Sunday brunch is that magical part of the weekend when those lucky enough to not be working/at church/recovering alcoholics can tie on a socially acceptable buzz. Clearly, the preferred methods of obtaining a brunch buzz are Bloody Marys or Mimosas. We’ve established that there are plenty of places to lay lips on a quality BM, but what about the Mimosa? More often than not, Philly restaurants’ ratio of bubbly-to-OJ is way, way off. It’s disappointing in more ways than just feeling booze-gipped; it’s one of those little things that says a lot about an establishment, like how cheap the proprietor is, or whether they really care about their product. But here’s the thing: We know how much a magnum of J. Roget costs. It’s like $10. Most people don’t mind covering half of the cost of a bottle in one drink, but when it tastes like slightly fizzy orange juice, it’s more like ordering a flute of FU. What do mimosas look like when you mix them at home? A glass of champagne with a splash of OJ. Now, your Bartender’s Bible may tell you otherwise — Wikipedia says 3 parts champagne, 2 parts OJ — but even by that yardstick, the lion’s share of a Mimosa should be… champagne. And that’s exactly what we expect when we order a freakin’ Mimosa.
Wow, now that that is off of our chest, let’s get educational. The history of the Mimosa is clouded by legend, so we’ll tell you the origin with the most intrigue, be it factual or not. Supposedly, the drink was first mixed in 1921 in England and called the “Buck’s Fizz”, after the bar in which it was first served. The recipe (if you want to call it that) was then stolen by a wily barmaid and taken across borders to France where it was adopted by the Paris Ritz and named the Mimosa.
That being said, there’s a lot of shiesty history surrounding the Mimosa; let’s put an end to it by simply tipping the bubbly for an extra few moments. (Or maybe even throwing a lil’ Gran Marnier into the mix.)

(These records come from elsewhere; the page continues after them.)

crystal & space group & method & remark & result \\
\hline
orthorhombic LaLu$_{2}$O$_{6}$Y & Pmn2$_{1}$ & LDA & - & directionally averaged hole effective mass (harmonic mean) 1.101 m_0 \\
HfZr3Pt4Ga2Bi2 & C2 & GGA-PBEsol & - & directionally averaged hole effective mass (harmonic mean) 0.465 m_0; mixing enthalpy with respect to I$\bar{4}$2d Zr$_{2}$Pt$_{2}$GaBi and I$\bar{4}$2d Hf$_{2}$Pt$_{2}$GaBi -0.441 meV atom⁻¹ \\
monoclinic AsCuOSr$_{2}$ & P2$_{1}$/m & GGA-PBEsol & - & directionally averaged hole effective mass (harmonic mean) 0.255 m_0; shear modulus (VRH average) 38.76 GPa; modulus of elasticity (Hill average) 96.57 GPa; highest zone-center phonon frequency of the computed cell 452.9 cm⁻¹; Poisson's ratio from the Hill-averaged bulk and shear moduli 0.246; polycrystalline P-wave velocity 4.656 km s⁻¹ \\
monoclinic CuLaSe$_{3}$Sr & P2$_{1}$/m & optB88-vdW & doubtful & directionally averaged hole effective mass (harmonic mean) 1.225 m_0 \\
trigonal GaO$_{3}$Si & P$\bar{3}$1m & HSE & - & directionally averaged hole effective mass (harmonic mean) 0.590 m_0 \\
cubic Al$_{4}$LaO$_{12}$Sc$_{3}$ & Im$\bar{3}$m & GGA-PBEsol & - & directionally averaged hole effective mass (harmonic mean) 0.693 m_0; highest zone-center phonon frequency of the computed cell 844.6 cm⁻¹ \\
monoclinic MoO$_{4}$Zn & C2/c & GGA-PBEsol & - & directionally averaged hole effective mass (harmonic mean) 1.733 m_0; median of the energy distribution of optical transitions 5.575 eV \\
tetragonal Na$_{2}$PS$_{4}$Tl & I$\bar{4}$2m & LDA & doubtful & directionally averaged hole effective mass (harmonic mean) 0.724 m_0 \\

What do you call a Mim made with ruby red grapefruit juice instead of OJ? Does it even have a name?
i kinda like memphis taproom’s witbier mimosa. i’d prefer a regular champagne mimosa, but at least they don’t skimp on the alcohol this way.
i kinda like memphis taproom’s witbier mimosa. i’d prefer a regular champagne mimosa, but at least they don’t skimp on the alcohol this way.